== TRY IT ==
According to the discussion of the G5 iMac's energy saver settings, what changes with processor load when the machine is in Automatic?

Message #1 - Posted 2004/09/25 - dyehANTISPAM

I got a G5 iMac, and in the energy saver control panel there is an option for Automatic vs. Highest Performance setting. As has been noted on the web, XBench scores are significantly higher in Highest Performance setting (for me, CPU score of 90 vs. 170). So what does this mean? Does the machine actually run faster in Highest setting, or is this just an artifact of the testing method? If so, why would I want to set it on Automatic (which is the default, and thus presumedly, Apple's suggested setting).

Thanks, ddave

Message #2 - Posted 2004/09/25 - Tacit

I got a G5 iMac, and in the energy saver control panel there is an option for Automatic vs. Highest Performance setting. As has been noted on the web, XBench scores are significantly higher in Highest Performance setting (for me, CPU score of 90 vs. 170). So what does this mean? Does the machine actually run faster in Highest setting, or is this just an

artifact of the testing method?

The machine runs faster in the Highest Performance setting. In Automatic, the processor clock speed changes with processor load--the processors actually slow down when there is a lighter load.

== DATA BLOCK ==
Estimates, from a fitted model

# ML-estimated bandgap [eV]; ML-estimated Young's modulus [GPa]; ML-estimated temperature of fusion [kelvins]; ML-estimated highest phonon frequency [cm^-1]; ML-estimated θ_D [K]
F3In0.2Y0.8: 8.4, 106, 1300, 542, 390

== RESPONSE AREA ==
The processor clock speed.